Our daily round-up of news from the art world
Tate St Ives wins Art Fund’s Museum of the Year award | Tate St Ives has won the Art Fund’s Museum of the Year award for 2018, it was announced at a ceremony at London’s V&A last night. The Tate’s recently renovated Cornwall outpost was chosen from a five-strong shortlist that also included Weybridge’s Brooklands Museum, Hull’s Ferens Art Gallery, the Postal Museum in London and the Glasgow Women’s Library. The prize grants its winner £100,000, with other nominees receiving £10,000 each. ‘Tate St Ives tells the story of the artists who have lived and worked in Cornwall in an international context’, commented Art Fund director and chair of judges Stephen Deuchar. ‘The judges admired an architect and gallery team who devoted some 12 years to this transformational change, consulting with the local community all the way.’

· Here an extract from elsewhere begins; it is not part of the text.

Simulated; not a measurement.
{"formula": "InAlN2", "space_group": "I-42d", "property": "point defect", "of": {"defect": "N on Al's site"}, "method": {"name": "r²SCAN supercell at one k-point, searched from several starting structures in PBEsol, corrected for its size, and set against HSE06's band edges", "program": "VASP 6.6.1, with our DFT code for the band edges and the permittivity, and pydefect 0.10.1 for the correction", "known_error": "This sort of defect wasn't checked systematically, but donors' levels deeper than 0.1 eV were 0.4 eV from measured ones on average, and anion vacancies' 0.6 eV; formation energies were 0.5 eV off for Schottky and Frenkel pairs, nearly all in halides, and a like calculation of neutral oxygen vacancies was 0.8 eV off."}, "notes": ["Charges from +2 to 0 were calculated, in a supercell of 80 atoms whose images lie 10.3 Å apart. There, at one mean-value k-point, away from Γ, VASP relaxed nine defect structures with PBEsol, and then, with r²SCAN, the best at each charge that the defect held. A relaxation stops, often at its first step in the second functional, once it is predicted to gain under 4 meV more in the first or 8 meV in the second, and that gain is counted. One that runs out of steps may have up to 50 meV left. The size correction (after Kumagai and Oba) uses a static permittivity of 10.1 to 10.4 by axis.", "The remaining notes are on the crystal's structure and ground state.", "The gap in r²SCAN is typically 20 to 30% too narrow, by our tests."], "caution": "Some of these results are doubtful; see the notes after them.", "structure": {"cell": {"a": 4.707, "c": 9.184}, "sites": [["In", "4a", 0, 0, 0], ["Al", "4b", 0, 0, 0.5], ["N", "8d", 0.2985, 0.25, 0.125]], "relaxed_in": "r²SCAN", "starting_structure": "a calculated one from the Alexandria database"}, "values": {"host_band_gap_eV": 2.54, "stable_charges": null, "transition_levels": [{"charges": "+2/+1", "above_valence_band_eV": 1.16, "below_conduction_band_eV": 1.37}, {"charges": "+1/0", "above_valence_band_eV": 2.33, "below_conduction_band_eV": 0.2}], "formation_energy_with_fermi_level_at_valence_band_top_eV": {"+2": 4.09, "+1": 5.25, "0": 7.59}, "formation_energy_with_fermi_level_in_mid_gap_eV": 6.52, "growth_for_these_energies": {"chemical_potentials_from_elements_at_0_K_eV": {"N": -0.2, "Al": -3.06}, "in_equilibrium_with": ["the phases into which the crystal would decompose, in its place", "elemental In", "solid AlN from the Materials Project"]}, "unpaired_electrons": {"+2": 0, "+1": 1, "0": 0}}, "ground_state": {"method": "r²SCAN", "program": "our DFT code", "energy_above_hull_meV_per_atom": 35, "magnetic_order": "none"}, "notes_on_the_results": {"notes": ["Aligned by the mean electrostatic potential, HSE06's valence-band top lies 0.59 eV below r²SCAN's, and its conduction-band bottom 0.11 eV above r²SCAN's, whose gap is 1.84 eV with the supercell's settings. Unless it is said below, a deep level stays put while those edges move, so its depth changes by that edge's shift.", "At a charge of +2, it has 4 N at 1.55 Å, where Al had 4 N at 1.90 Å. At a charge of +1, with one unpaired electron and 70% of the atoms' spin on two N, it has 3 N at 1.46 Å, where Al had 4 N at 1.90 Å (of which 1 N is now 2.47 Å away), and lies 0.4 Å off the site. At a charge of 0, it has 3 N at 1.47 to 1.53 Å, where Al had 4 N at 1.90 Å (of which 1 N is now 3.02 Å away), and lies 0.9 Å off the site.", "By these energies the crystal can't form from N₂ at 1000 K and 1 bar (−1.03 eV for N), so, of the growths that its competing phases allow, the one that needs the least of that gas is taken, whether or not it is the best. These energies put the crystal 35 meV per atom above its competing phases of other formulas, so it is taken as level with them, which narrows the chemical potentials' range or fixes them.", "At a charge of +2 the defect can capture an electron from the conduction-band bottom, which frees 1.37 eV. Its luminescence isn't settled, since with the atoms held the charge of +1 didn't stay on the defect, so these numbers are only for information. The atoms then move, by 4.1 amu^½ Å in mass-weighted distance, and give 1.39 eV to phonons, which is more than that, so it gives off no light. Of that relaxation, 0.17 eV is the correction for the cell's size, mostly for the ions' polarisation beyond it. The motion and its forces are only those within the cell. By the forces that set off that motion, the phonons' mean energy is 10 meV, and so the Huang–Rhys factor is 135. The two states' parabolas cross 0.00 eV up, which is the classical barrier to capture without light. Any error in HSE06's gap passes into these energies.", "No run was made at a negative charge, since the search stops where PBEsol shows no level of the defect's own for more electrons, so such a state isn't ruled out.", "A separate search, for the crystal's doping limits, found this defect lower, with a formation energy at the valence-band top of 3.18 eV at a charge of +3. So which charges are stable isn't settled, nor is any level or energy that this undercuts.", "These numbers aren't settled, and are only for information. The charges that came out stable are +2, +1 and 0.", "Only the nearest neighbours are listed, so longer bonds may be left out. HSE06 often makes so wide a gap too narrow, by a few tenths of an eV or, in the widest, by over 2 eV, so levels may lie further from one edge or both than is given, and one just inside the true gap may be missed. The edges' error also passes into the formation energies of charged states, and of those with a shallow or localised carrier.", "The remaining notes are on the crystal's structure and ground state.", "Another structure of this formula, one from the Materials Project in space group Pna2_1, lies 22 meV per atom below the crystal."]}, "run_times": {"this_property": ["Our DFT code, r²SCAN single point (8 atoms, 5×5×5 k-mesh): 5 s on 4 vCPUs (AMD EPYC).", "Our DFT code, HSE06 single point (8 atoms, 5×5×5 k-mesh): 16 s on 16 vCPUs (AMD EPYC).", "Our DFT code, r²SCAN single point with band energies (8 atoms, 6×6×6 k-mesh, bands at 4 k-points): 7 s on 4 vCPUs (AMD EPYC).", "Our DFT code, r²SCAN DFPT Γ-point phonons, permittivity and Born charges with their ground state (8 atoms, 128 k-points, further k-points of its own for the field's response): 21 s on 16 vCPUs (AMD EPYC).", "pydefect, finite-size charge corrections, 9 runs: 2 s each on 4 vCPUs, summing to 18 s.", "Its runs, timed or not, include those on the perfect crystal, and any on an element, but not those behind its hull of competing phases."]}}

Glasgow’s Centre for Contemporary Arts will remain closed for July and August | Following the fire that devastated the Glasgow School of Art and the O2 ABC music venue last month, the city’s Centre for Contemporary Arts has confirmed that it will remain closed until at least the end of August. Housed in Alexander ‘Greek’ Thomson’s Grecian Chambers, the venue lies within the cordon area of structures damaged by the fire. It has not yet set a date for reopening. In related news, architect David Chipperfield has added his voice to calls for the rebuilding of Charles Rennie Mackintosh’s masterwork, calling for it to be classed as a ‘monument of exceptional importance.’
National Gallery buys Artemisia Gentileschi self-portrait | The National Gallery has acquired a rare and recently identified self-portrait by Artemisia Gentileschi, one of the most important artists of the Italian Baroque. The painting, in which Gentileschi depicts herself as Saint Catherine of Alexandria, is one of only three known easel paintings by the artist in the UK. The £3.6m acquisition was made possible through the support of benefactors including the American Friends of the National Gallery, the National Gallery Trust and the Art Fund. It will undergo conservation treatment before going on display early next year.
Met announces record visitor figures | The Metropolitan Museum of Art has published record-breaking attendance figures, having attracted more than 7.35m visitors to its three Manhattan locations since the end of June 2017. The figure represents an increase of 4.29 per cent on the previous period, a rise achieved in spite of the museum’s much-publicised management difficulties and the introduction of a mandatory $25 admission fee for non-New Yorkers in March.